Alec Dent, an incoming freshman at the University of North Carolina at Chapel Hill, made headlines recently for an article he wrote for the conservative website The College Fix in which he claimed the school was offering a seminar titled "The Literature of 9/11" that "sympathizes with terrorists" and "paints [the] U.S. as imperialistic." Dent apparently did not take the course or read the books but appears to have based his opinion on Amazon book descriptions for a limited selection of its readings.

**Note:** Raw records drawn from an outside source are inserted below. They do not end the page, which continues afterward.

1. Sr4Ag(010) [Fdd2], 7.5 Å thick: PBEsol work function φ 2.60 eV
2. LaRuZn, (10-10)-oriented film, slab thickness of about 12 Å, indexed in the ordered cell, La atoms nearest the surface replaced with Nd: PBEsol work function φ 3.10 eV
3. Sc3IrGa2Al3, (10-10)-oriented film, slab thickness of about 12 Å, indexed in the ordered cell, Ga atoms nearest the surface replaced with Si: HSE06 work function φ 3.29 eV
4. Ti4AlSb(110) [C2/m], 13.6 Å thick: r2SCAN+SOC work function φ 2.99 eV
5. YCu2Zn(100) [Pnma], 10.2 Å thick: LDA work function φ 3.98 eV
6. Ba5Mg(110) [P4/mmm], 12.3 Å thick: r2SCAN+D3(BJ) work function φ 2.35 eV
7. TiPd4Al3(11-20) [R-3m], 4.3 Å thick: WC work function φ 4.47 eV
8. HfPtPdCu(100) [I-4m2], 5.9 Å thick: SOGGA work function φ 4.40 eV
9. In2AlSb3(100) [Pmmn], 10.0 Å thick: SOGGA work function φ 4.09 eV
10. Zr2TiNbN4(110) [P4mm], 8.9 Å thick: HSE06 work function φ 2.37 eV
11. YFe2Ge2(100) [I4/mmm], 7.9 Å thick: HISS (remark: doubtful) work function φ 4.29 eV
12. AgAl [P4/mmm], (100) surface, 10.0 Å film: r2SCAN+SOC work function φ 4.23 eV
13. Mg2Pd [I4/mcm], (101) surface, 8.4 Å film: r2SCAN+SOC work function φ 3.82 eV
14. CoPt2Ge4(110) [C2/m], 9.5 Å thick: HSE12 work function φ 4.63 eV
15. Ag7Cu3(101) [P4/mmm], 8.4 Å thick: SOGGA work function φ 4.30 eV
16. La6Sn3O2(101) [I4/mmm], 4.8 Å thick: PBEsol work function φ 2.35 eV
17. Pd3Ge(010) [Pnma], 7.8 Å thick: SG4 work function φ 4.32 eV
18. MgIr2Sn2(10-10) [P-3m1], 11.6 Å thick: r2SCAN+SOC work function φ 4.65 eV
19. Au3CuIn [P21/c], (001) surface, 12.5 Å film: PBEsol work function φ 4.63 eV
20. Co3Ni(100) [Pmmn], 6.0 Å thick: mBEEF work function φ 4.83 eV
21. ScAgSn(10-10) [P63mc], 7.9 Å thick: LDA work function φ 4.72 eV
22. MgNi3(0001) [P63/mmc], 8.2 Å thick: SOGGA work function φ 4.43 eV
23. TaRu2In(110) [Fm-3m], 8.9 Å thick: PBEsol work function φ 4.52 eV
24. NbRu3Ge2(110) [P4/mmm], 4.2 Å thick: r²SCAN work function φ 4.60 eV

Compound; Case; Functional; Maximum force opposing ejection of the S atom [eV/Å]; Sulfur height increase Δh at peak force [angstrom]; Outgoing angle θ_out measured from the normal as the S gets clear of the surface [°]; Lateral KE of the ejected S as it comes clear [eV]; Ek(slab) when the S gets clear of the surface [eV]; Δr_max of the slab atoms as the ejected S comes clear [angstrom]
one-layer-thick 2D WS2; recoil ejection of S from the surface, kick 25° from the outward normal at a random open azimuth to the S atom, which has 3 S-W bonds to the surface and is outermost, 1.39 nm² cell at 0 K, one trajectory after a recoil of 6.614 eV; r2SCAN molecular dynamics; 4.34; 0.63; 46; 0.06; 0.29; 0.23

He came under criticism from fellow students who took the course. One of them was Alec Dragelin, who left this comment at Dent's story:
I am a conservative through and through but having actually taken this class, I could not disagree more on what you are saying. This article is nothing but gossip about a great course taught by an amazing professor. It is entirely untrue to claim that this course presents America as imperialist. Additionally, through most of the semester and even in my final paper I actively disagreed with some of Neel's opinions. He in turn welcomed my arguments. As such, this course was amazingly valuable because it challenged my opinions and allowed me to explore what I thought I knew in a deeper way. Which is exactly what education should do.
So who is Alec Dent? According to his bio at The College Fix, he is an aspiring journalist who writes for the Carolina Review, a conservative publication at UNC, and he is a member of the UNC College Republicans, according to the group's Facebook page. He also has ties to the John William Pope Center for Higher Education Policy, a conservative think tank based in Raleigh that was founded by conservative mega-donor, former state budget director, and discount retail store magnate Art Pope and primarily funded by his family foundation. Anthony Dent, Alec's older brother, also went to UNC-Chapel Hill, was chairman of the UNC College Republicans, and wrote for the Pope Center and other conservative outlets.
The younger Dent penned a blog post for the Pope Center back in July titled "Freshman orientation: conform or be cast out" about an interactive theater experience that addressed diversity and inclusivity. He describes the skit's topics – racism, sexism, heterosexism, and classism – as "cardinal sin(s) of the liberal perspective" and takes a potshot at affirmative action while portraying white men as victims:
One of my fellow students stood up and questioned how affirmative action is not inherently discriminatory. This student was a white male, and he shared his view (in an allegedly open forum) that it seemed wrong for race and gender to be a factor in college acceptance. What would it mean if, after all his hard work, he missed an opportunity because he was a white male?
His question was beyond the pale. The room gave a collective gasp and started murmuring darkly. The event leaders swiftly shut down the offending student's line of questioning, evasively answering that affirmative action was very "loose" and the quotas weren't stringent.
The incident with the student who questioned affirmative action revealed an unspoken campus rule that we never discussed: not everybody has the ability to say when he or she is offended or upset without fear of reprisal, social or otherwise.
The Pope Center shares Dent's commitment to upholding the centrality of the white male perspective in the academy, having advocated against affirmative action and women's studies programs.
It has also called on UNC-Chapel Hill to pare down the courses that meet the school's general education requirements by 75 percent, "eliminating courses based on limited time periods and geographical regions" and reducing the number of foreign language courses. Most of the courses that the Pope Center would exclude from the program address non-white, non-male, and/or foreign subject matter; they include "Defining Blackness," "Music of Africa," "The Place of Asian Americans in Southern Literature," "The Ethnohistory of Native American Women," and "Introduction to Iranian Cinema."
Continuing its campaign against diverse course offerings, the Pope Center's latest paper warns of "dogmatic philosophies of multiculturalism, postmodernism, and statism" and recommends privately funded academic centers to "renew" higher education with "traditional attitudes towards Western civilization."